Mostly, it’s the Moments That Matter, along with some that seem not to, right?
When I look back over my own life, certain episodes stand out. The first that comes to mind is what I did after getting my first decent paycheck: I spent several hundred pounds of it on books, and the rest on nights out with friends.
There’s the memories I have from my childhood of my Dad reading all the time, and me reading the very same books, right after him. And then there’s the excitement I remember coursing through me when new parts of the Harry Potter series were being released. How I’d rip right through them in hours and start over again, right away, disciplining myself to take it slower.
I can remember, very vividly, going to a summer school. My Mum was helping out, so I went along too. I recall being on the playing field, kneeling on the ground for some reason, and giving someone the middle finger. The response I received was a swift kick to the stomach. At that same summer school, there was also a girl who I thought was beautiful…
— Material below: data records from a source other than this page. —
O 5.566 8.33 4.643
O 6.972 10.45 4.677
Ba 0.067 3.206 4.841
Ba 5.697 3.417 4.841
Ba 2.7 8.082 4.834
Nb 5.384 9.956 5.691
Ba 5.601 6.397 6.704
Ba 0.092 6.641 6.693
Ba 2.614 1.739 6.788
O 4.513 8.937 7.109
O 5.886 11.198 7.116
O 4.227 3.987 7.163
O 2.829 6.594 7.209
O 1.503 9.066 7.186
O 7.035 13.812 7.203
O 1.211 4.111 7.28
O 8.324 6.665 7.264
Nb 2.788 4.885 8.02
Nb 8.467 4.917 8.015
Nb 5.652 9.803 8.559
O 6.011 8.033 9.136
La 5.623 3.515 9.182
La 2.614 8.035 9.174
O 7.325 10.411 9.222
La 0.125 3.154 9.32
O 4.351 5.701 9.322
O 0.17 8.092 9.334
O 1.447 0.9 9.366
O 2.944 3.208 9.384
O 7.032 5.532 9.451
O 1.496 5.754 9.476
O 4.252 10.566 9.45
Ti 2.776 1.66 10.543
Ti 0.031 6.547 10.495
Ti 5.668 6.504 10.488
O 6.942 12.317 11.334
O 4.219 7.506 11.375
O 1.364 2.557 11.457
O 7.095 7.378 11.553
Ba 0.001 9.789 11.583

Nb in place of one O atom (Ba9La6Nb7O44Ti6, charge -1), loosely relaxed in r2SCAN:
72
Lattice="8.4996 4.9073 0 0 9.8145 0 0 0 11.5863" pbc="T T T"
Ba 2.823 4.92 0.024
Ba 8.478 4.898 0.026
Ba 5.666 9.808 0.001
O 1.708 2.271 0.321
O 4.407 7.292 0.293
O 7.209 12.142 0.294
Ti 8.48 8.186 0.858
Ti 5.638 3.263 1.089
Ti 2.819 8.195 1.091
O 4.159 4.131 2.097
O 1.34 9.066 2.103
O 3.953 9.25 2.238
O 5.284 11.579 2.245
O 6.921 4.114 2.328
O 1.219 4.241 2.252
O 8.269 6.636 2.261
O 2.724 6.672 2.339
La 5.611 6.379 2.367
La 0.107 6.67 2.364
La 2.735 1.683 2.453
Nb 7.689 8.649 3.032
Nb 5.472 9.92 3.384
Nb 2.783 4.925 3.574
Nb 8.457 4.934 3.582
O 5.781 8.055 4.072
O 7.237 10.596 4.069
O 2.874 3.185 4.393
O 4.342 5.67 4.38
O 0.093 8.117 4.38
O 1.504 10.634 4.403
O 1.449 5.701 4.609
O 7.108 5.691 4.61
O 4.334 10.568 4.761
Ba 2.859 8.188 4.86
Ba 5.666 13.046 4.857
Ba 0.336 3.069 5.346
Ba 5.689 6.536 6.62
Ba 8.499 11.425 6.622
Ba 2.934 11.374 6.808
O 2.955 6.533 7.021
O 7.117 13.8 7.031
O 4.255 8.929 7.115
O 5.737 11.45 7.097
O 0.017 1.624 7.269
O 4.339 4.02 7.335
O 1.38 4.107 7.29
O 1.496 8.893 7.335
O 7.17 8.907 7.286
Nb 5.673 9.8 8.01
Nb 2.874 4.986 8.057
Nb 8.444 14.62 8.052
La 0.092 3.176 9.165
O 6.792 5.681 9.157
O 1.339 6.059 9.167
La 2.92 8.162 9.184
O 4.12 10.733 9.171
La 5.712 12.995 9.177
O 5.422 8.217 9.43
O 6.939 10.804 9.417
O 1.262 0.959 9.467
O 2.588 3.323 9.472
O 4.047 5.9 9.471
O 8.207 13.174 9.485
Ti 0.01 6.534 10.42
Ti 5.676 6.525 10.421
Ti 2.826 11.443 10.456
O 0.103 4.802 11.228
O 7.206 7.317 11.254
O 2.921 9.639 11.327
O 4.428 12.277 11.335
O 5.724 4.859 11.502
O 1.465 7.328 11.53

Nb in place of one O atom (Ba9La6Nb7O44Ti6, charge +2, atomic moments summing to 0.9 μB), loosely relaxed in r2SCAN:
72
Lattice="8.4996 4.9073 0 0 9.8145 0 0 0 11.5863" pbc="T T T"
Ba 8.451 4.928 0.012
O 4.159 7.273 0.024
O 6.946 7.42 0.043
O 1.463 2.259 0.05
O 3.024 9.876 0.133
O 7.087 12.149 0.215
Ti 8.488 8.209 0.858
Ti 5.588 3.311 1.05
Ti 2.839 8.19 1.077
O 1.547 3.903 2.114
O 4.327 4.331 2.166
O 2.535 6.631 2.236
La 0.058 6.911 2.212
O 1.443 9.197 2.19
O 5.132 11.504 2.217
O 7.057 4.091 2.263
O 4.322 8.731 2.298
La 2.624 1.658 2.353
La 5.65 6.509 2.381
O 8.255 6.86 2.401
Nb 8.167 8.994 3.178
Nb 5.471 9.929 3.431
Nb 2.827 4.89 3.522
Nb 8.436 4.935 3.623
O 6.354 8.238 4.014
O 7.126 10.774 3.992
O 1.127 5.418 4.27
O 1.451 0.843 4.437
O 2.971 3.21 4.377
O 4.187 5.921 4.363
O 0.075 8.149 4.418
O 6.997 5.656 4.57
O 4.214 10.426 4.668
Ba 5.637 3.268 4.879
Ba 2.738 8.181 4.89
Ba 0.228 2.877 5.495
Ba 8.448 11.378 6.53
Ba 5.595 6.511 6.679
Ba 2.938 11.341 6.804
O 2.931 6.509 7.051
O 5.792 11.425 7.071
O 4.183 3.898 7.184
O 6.95 4.192 7.167
O 1.337 8.721 7.237
O 7.042 8.749 7.241
O 4.16 8.983 7.176
O 1.208 4.252 7.319
O 0.32 1.614 7.499
Nb 2.826 4.914 8.015
Nb 5.663 9.789 8.001
Nb 8.473 14.578 8.1
La 5.593 13.027 9.127
La 2.897 8.142 9.155
La 8.462 8.181 9.188
O 4.331 5.576 9.325
O 1.497 6.081 9.327
O 7.166 10.546 9.324
O 4.33 10.823 9.29
O 2.524 3.194 9.366
O 7.131 5.973 9.382
O 5.423 8.167 9.415
O 1.641 10.233 9.474
O 8.065 13.119 9.471
Ti 5.659 6.537 10.413
Ti 0.003 6.555 10.386
Ti 2.814 11.407 10.427
O 4.305 2.606 11.416
O 0.108 4.868 11.364
Ba 2.832 4.931 11.547
O 5.744 4.886 11.533
O 1.363 7.507 11.547
Ba 5.657 9.856 11.569

Nb in place of one O atom (Ba9La6Nb7O44Ti6, charge +4, atomic moments summing to 0.7 μB), loosely relaxed in r2SCAN:
72
Lattice="8.4996 4.9073 0 0 9.8145 0 0 0 11.5863" pbc="T T T"
Ba 2.855 4.903 0.007
O 7.063 7.255 0.049
Ba 0.003 9.795 0.014
Ba 5.68 9.801 0.009
O 5.522 4.94 0.062
O 4.24 12.118 0.053
O 1.346 7.215 0.177
Ti 0.042 3.271 1.138
Ti 5.682 3.286 1.107
Ti 2.822 8.165 1.095
O 0.313 1.655 2.217
O 4.2 3.817 2.239
O 6.972 4.236 2.181
O 1.287 4.267 2.194
O 3.193 6.582 2.172
O 4.115 9.221 2.209
O 6.06 11.474 2.226
O 7.018 8.709 2.28
O 1.39 8.77 2.265
La 5.709 6.437 2.445
La 2.78 1.672 2.462
La 0.122 6.588 2.451
Nb 5.694 9.802 3.254
Nb 2.872 4.896 3.556
Nb 0.041 9.805 3.578
O 1.447 5.854 4.346
O 2.716 3.227 4.41
O 4.363 5.647 4.409
O 7.111 5.854 4.36
O 1.534 10.54 4.449
O 8.367 13.019 4.4
O 5.547 8.167 4.524
O 4.325 10.782 4.507
O 7.165 10.433 4.612
Ba 0.089 3.21 4.859
Ba 5.687 3.342 4.878
Ba 2.767 8.128 4.879
Nb 5.617 9.798 5.78
Ba 2.753 1.698 6.744
Ba 5.637 6.396 6.713
Ba 0.067 6.639 6.724
O 4.257 4.073 7.13
O 4.398 8.804 7.075
O 5.578 11.394 7.083
O 2.74 6.578 7.162
O 8.294 6.652 7.228
O 1.521 9.113 7.198
O 7.09 13.774 7.242
O 1.261 4.058 7.262
Nb 0.002 0.057 8.042
Nb 2.803 4.897 8.014
Nb 5.667 9.804 8.399
La 5.624 3.426 9.137
La 2.753 8.073 9.122
O 6.122 8.082 9.215
O 7.202 10.668 9.191
La 0.154 3.259 9.345
O 4.275 5.816 9.299
O 4.073 10.391 9.309
O 1.302 1.052 9.382
O 3.026 3.199 9.362
O 6.958 5.45 9.449
O 0.323 8.119 9.392
O 1.428 5.653 9.455
Ti 2.803 1.638 10.522
Ti 5.687 6.494 10.494
Ti 0.05 6.574 10.489
O 4.21 7.513 11.374
O 6.996 12.347 11.373
O 1.421 2.553 11.542
O 2.703 9.797 11.575
O 8.359 9.755 11.553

I can remember, in primary school, messing around in a farmer’s fields. Me and some friends started a little fire, put a deodorant can on it, and howled with laughter as it exploded and hit one of us on the foot. I can also remember being chased out of those very same fields and putting my foot down a hole filled with mud. I had to walk home with half a brown leg.
More recently, there was the decision to quit something I loved—coaching—to focus on something I love more—on writing. And the time that, as a nineteen year old working on security teams at festivals, I had to take four big, older guys out of the dance tent, and ask them to stop sniffing coke so obviously in the corner.
There’s so many episodes like the above that I can recall. And you would think that, the way the human mind works, what we retain in our memory is what’s most important to our life and thought. But what if it isn’t? What if what we remember isn’t actually what’s most important?
I have a lot of memories that centre around books, and around a certain irreverence for authority. Those are two strong themes in my life. But how do I know that those two building blocks originated and developed in the memories that I can recall? How do I know that some things I’ve forgotten—some episode, something I saw or read or heard or did, someone I met—aren’t the original causes of these themes in my life?
I don’t. And I guess that’s the point. Because once you start to ask these questions it undermines the certainty and faith you have in your own ability to interpret your life and ideas. It makes you realise that, despite the confidence and swagger with which we condemn others, judge ourselves, and analyse everything, we don’t know that much at all. About ourselves, or about others.